__READING PASSAGE__.

=== Begin Enclosure ===

By Amy Linn, 8-10-09
I could have dealt with the pain, but the chocolate fudge Clif bar lodged somewhere mid-sternum made the ascent up Mist Ridge early in the morning the ultimate endurance test.
I should have taken the time this morning to cook my gruel-like instant oatmeal, but the mosquitoes around our campsite were relentless, attacking in wave after tenacious wave, like the Normandy invasion. Both the insect cloud and the presentation of my freeze-dried food dampened any appetite I could have summoned. So I set off to gain 1,000 feet in altitude in a two-mile climb, fortified with what felt like a handball from the gym stuck in my esophagus.
This was day three of a backpack trip in Yellowstone National Park’s (YNP) Pelican Valley, so my pack should have been lighter. Despite its custom fit and the titanium products I was packing, it felt as if I were carrying another person on my back—giving a piggyback ride to a sadistic imp.
I was one of eight students in the Yellowstone Association Institute’s backpacking course to study grizzlies. We were there for a wilderness experience in the richest grizzly bear habitat: the Pelican Valley in the northeast section of the park. “Pelican Valley” sounds romantic, but in fact it was named after a dead pelican—one that had been shot by a group of trappers in the 1860s who quickly declared the bird to be inedible.
We were a diverse group sharing a common fascination with the carnivore considered to be the top of the food chain. Even the grizzly’s Latin name is scary: Ursus arctos horribilis. Grizzlies are big (males can weigh from 400 to 1,000 pounds), they make loud aggressive sounds called a “chuff,” and occasionally they will eat people.

=== End Enclosure ===

__THE PROBLEM__. According to the backpacking account set in Yellowstone's Pelican Valley, how many students were in the Yellowstone Association Institute's course to study grizzlies?

__MATERIAL SUPPLIED__.
=== Begin Enclosure ===

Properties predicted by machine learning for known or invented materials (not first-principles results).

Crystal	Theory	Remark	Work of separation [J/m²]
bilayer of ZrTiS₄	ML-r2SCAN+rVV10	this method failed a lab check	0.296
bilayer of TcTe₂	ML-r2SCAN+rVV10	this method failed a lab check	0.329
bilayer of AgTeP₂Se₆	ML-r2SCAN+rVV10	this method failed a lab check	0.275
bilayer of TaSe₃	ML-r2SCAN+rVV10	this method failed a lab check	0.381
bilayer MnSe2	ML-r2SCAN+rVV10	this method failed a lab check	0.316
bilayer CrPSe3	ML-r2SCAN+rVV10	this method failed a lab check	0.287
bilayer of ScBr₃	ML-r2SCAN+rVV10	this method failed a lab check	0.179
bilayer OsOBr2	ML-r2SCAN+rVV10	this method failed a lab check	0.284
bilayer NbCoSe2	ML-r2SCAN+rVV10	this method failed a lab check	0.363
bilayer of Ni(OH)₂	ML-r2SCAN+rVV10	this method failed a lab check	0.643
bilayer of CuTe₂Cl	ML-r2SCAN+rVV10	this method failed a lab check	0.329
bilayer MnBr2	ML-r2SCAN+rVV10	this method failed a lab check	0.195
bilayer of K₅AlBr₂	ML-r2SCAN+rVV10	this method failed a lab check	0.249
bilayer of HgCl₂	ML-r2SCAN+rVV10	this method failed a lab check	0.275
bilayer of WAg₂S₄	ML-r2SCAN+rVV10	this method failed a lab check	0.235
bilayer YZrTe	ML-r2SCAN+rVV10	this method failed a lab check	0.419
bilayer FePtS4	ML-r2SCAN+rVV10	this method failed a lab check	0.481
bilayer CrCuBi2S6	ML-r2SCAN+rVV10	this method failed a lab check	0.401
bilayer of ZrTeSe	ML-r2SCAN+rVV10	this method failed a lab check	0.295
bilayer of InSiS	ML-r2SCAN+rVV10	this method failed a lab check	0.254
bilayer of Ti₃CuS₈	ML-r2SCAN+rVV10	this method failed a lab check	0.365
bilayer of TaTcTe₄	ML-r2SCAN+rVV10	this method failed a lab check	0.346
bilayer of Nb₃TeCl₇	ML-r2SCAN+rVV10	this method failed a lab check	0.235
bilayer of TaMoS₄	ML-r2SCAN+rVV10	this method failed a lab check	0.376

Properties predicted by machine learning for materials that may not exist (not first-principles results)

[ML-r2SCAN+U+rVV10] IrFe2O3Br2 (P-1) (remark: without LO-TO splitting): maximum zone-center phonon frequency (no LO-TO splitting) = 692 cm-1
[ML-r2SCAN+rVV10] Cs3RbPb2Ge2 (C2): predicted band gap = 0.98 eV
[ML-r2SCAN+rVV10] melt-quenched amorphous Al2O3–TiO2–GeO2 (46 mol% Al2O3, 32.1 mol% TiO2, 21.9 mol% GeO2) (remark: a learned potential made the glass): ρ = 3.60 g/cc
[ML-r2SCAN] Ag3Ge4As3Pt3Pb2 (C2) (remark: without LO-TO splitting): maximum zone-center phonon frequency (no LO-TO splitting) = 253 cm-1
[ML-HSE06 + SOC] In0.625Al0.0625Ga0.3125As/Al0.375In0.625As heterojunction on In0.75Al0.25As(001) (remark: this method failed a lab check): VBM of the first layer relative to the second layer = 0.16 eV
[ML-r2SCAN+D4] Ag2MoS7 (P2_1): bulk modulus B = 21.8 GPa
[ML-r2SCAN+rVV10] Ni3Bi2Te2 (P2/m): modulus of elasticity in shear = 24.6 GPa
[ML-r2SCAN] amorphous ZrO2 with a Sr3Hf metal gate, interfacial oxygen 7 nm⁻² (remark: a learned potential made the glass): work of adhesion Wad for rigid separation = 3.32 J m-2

=== End Enclosure ===

__FINAL ANSWER__. Eight students.